I didn’t really have any expectations on this one, as I tried it out for this review without knowing anything about the game, but once I started playing the game, it kind of felt…odd. I found myself wanting to play it more, but I wasn’t interested enough to bother continuing. It’s like if you want a pizza, and you could have a pizza, but you just aren’t hungry or energetic enough to make the pizza. That is Braveheart in a nutshell, but let’s take a deeper look.

Braveheart finds you playing as Richard, a brutish manly man sent off to find the Holy MacGuffin Holy Grail. His claim to fame is he uses a flail and various other similar medieval weaponry to spin a violent and bloody path through enemies throughout the game. There is the plot folks, and really it isn’t that important. We are here to spin in circles and make a gruesome mess of all that oppose us.

The game wastes no time in getting down to the wonton violence that you paid for, and it does it pretty well, at least visually. The graphics are very well done, the menus clearly touch friendly and designed from the ground up for your iDevice. In game, Braveheart is played from a slightly tilted top-down perspective similar to games like Diablo, and enemies come at you from all directions, often just wandering right into your whirling death trap without regard for their own well-being. The framerate remains stable through hordes of enemies attacking you, which is something not seen too often on iOS games.

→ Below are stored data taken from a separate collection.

Simulation summary

Task: estimate the r2SCAN+U+rVV10 shifted to the HSE06 gap result for NaCrGe2Cl8 [P-1].
Answer: refractive index at 589 nm (at 39° from c) 2.01, refractive index at 589 nm (at 25° from b) 2.09 and refractive index at 589 nm (at 38° from a) 2.19

Q: What does r2SCAN meta-GGA give for Sc8C3ON3 [R-3m]?
A: The plasma frequency is 2.60 eV, the rms Fermi velocity is 2.70 ×10⁵ m/s, the resistivity times mean free path is 23.8 ×10⁻¹⁶ Ω m², the lowest plasma frequency is 2.24 eV, the highest plasma frequency is 2.76 eV and the resistivity times mean free path along best axis is 22.3 ×10⁻¹⁶ Ω m².

Q: What does r2SCAN meta-GGA give for Mg2HfAl5 [I4/mmm, #139]?
A: The electrons per atom (filled shells, Hf 5d) is 3.5, the band centre from the Fermi level (filled shells, Hf 5d) is -2.58 eV, the electrons per atom (filled shells, Al 3p) is 2.4 and the band centre from the Fermi level (filled shells, Al 3p) is -3.58 eV.

Task: estimate the r2SCAN meta-GGA result for AuInS2 [P2/c, #13].
Answer: band centre from the valence band top (filled shells, S 3p) -3.10 eV

Q: What does r2SCAN meta-GGA give for Sr2ZnMoO6 [P21/c, #14]?
A: The gap slope with pressure is -14.2 meV/GPa, the calculated gap slope with log volume is 2.11 eV, the calculated least direct gap slope with log volume is 1.87 eV and the hydrostatic bulk modulus is 149 GPa.

Q: What does r2SCAN meta-GGA give for MgAg4Ga3 [C2/m, #12]?
A: The formation energy is 0.0 eV per atom.

Q: What does r2SCAN meta-GGA give for V6PdSn [Pm-3]?
A: The electrons per atom (filled shells, V 3d) is 4.0, the band centre from the Fermi level (filled shells, V 3d) is -1.52 eV, the electrons per atom (filled shells, Pd 4d) is 9.1, the band centre from the Fermi level (filled shells, Pd 4d) is -4.08 eV, the electrons per atom (filled shells, Sn 5s) is 1.3 and the band centre from the Fermi level (filled shells, Sn 5s) is -8.80 eV.

Task: estimate the r2SCAN meta-GGA result for Ti6GaP2 [P-62m].
Answer: resistivity times mean free path along worst axis 47.8 ×10⁻¹⁶ Ω m²

Task: estimate the r2SCAN meta-GGA result for CrTiVS4 [Cm, #8].
Answer: nearest neighbours (Cr–S) 2.38 Å, nearest neighbours (Ti–S) 2.40 Å and nearest neighbours (V–S) 2.43 Å

Q: What does r2SCAN meta-GGA give for ordered Hf1.5Zr2.5N [Ibam, #72]?
A: The shear modulus is 49.5 GPa, the Young's modulus is 132 GPa, the Poisson ratio is 0.33, the density is 9.02 g/cm³, the hydrostatic bulk modulus is 129 GPa and the universal anisotropy index is 2.3.

Q: What does r2SCAN+rVV10 give for C6H7IO3 [P21]?
A: The electron density of states mass is 4.3 m_e, the effective density of conduction states at 300 K is 2.3e+20 per cm³, the distance to the next conduction band is 0.00 eV, the hole mass is 2.6 m_e, the hole density of states mass is 3.3 m_e and the effective density of valence states at 300 K is 1.5e+20 per cm³.

Task: estimate the r2SCAN meta-GGA result for Ba3ZnSi2 [P21/c, #14].
Answer: nearest neighbours (Zn–Si) 2.29 Å, nearest neighbours (Ba–Si) 3.27 Å and nearest neighbours (Ba–Zn) 3.42 Å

This action sounds all well and good, except for when the controls get in the way. You have to constantly be drawing circles on the screen to keep Richard spinning his vortex of death, as well as swiping or tapping to move. When it comes time to use ranged weapons, the two-finger aiming/shooting mechanics are simply uncomfortable for most 5-fingered humanoids. As you kill waves of enemies, you gain levels which give you points to improve Richard’s stats making him even more deadly than his drunken self was before. You also gain gold throughout the game which can be used for new weapons and power ups. The RPG-lite mechanics are a lot of fun and keep this game from becoming intolerable. Unfortunately while the weapons are all explained adequately, the perks and stats are barely touched on and you find yourself wasting points as you level up trying to find out what stats are worthwhile.

Now when I am trying to decide what to play on my iPod, I find myself at a crossroads.
I look at the Braveheart icon, become tempted to play and think it through;

One one hand, I love the simplicity of the game’s combat, which works pretty well when it works, and I enjoy the RPG elements used to keep the game fresh.

On the other hand, the game is incredibly repetitive, each level throwing a minimal variety of enemies at you, which you smash through with very little difficulty, and do I really want to draw lots of circles on my iPod right now?

What I realized I was doing is playing in 5 to 10 minute bursts at random times, and enjoying those bursts but never feeling like I wanted to play it in a marathon session, or pushing forward to make progress in the game. The thing is I wanted to be addicted to it, that is the odd feeling I referred to at the opening of the review.

I want to want to play.

Maybe I feel that the game has more to offer that I haven’t discovered, or I will suddenly fall in love with the Richard character and sing songs about his contributions to global population control throughout the land. Neither have happened in multiple hours of the game, and that makes it hard to recommend Braveheart as a must-buy.

In Conclusion

Braveheart does have Game Center integration, which is definitely a plus, and thankfully there is a lite version which will help you decide if this is the game for you. Most people will decide in minutes whether they love or hate the constant spinning mechanics, so by all means, try the lite version if you are into action RPGs or looking for something with unusual mechanics.

The game could be better, and that is kind of frustrating to me. Seeing the potential that Braveheart has, but not ever reaching that point of either hardcore gaming or casual play, it sits in a limbo that I feel prevents Braveheart from becoming one of the shining examples of gaming on the iOS.

* This review is of the iPhone release only, but the iPad release should play similarly.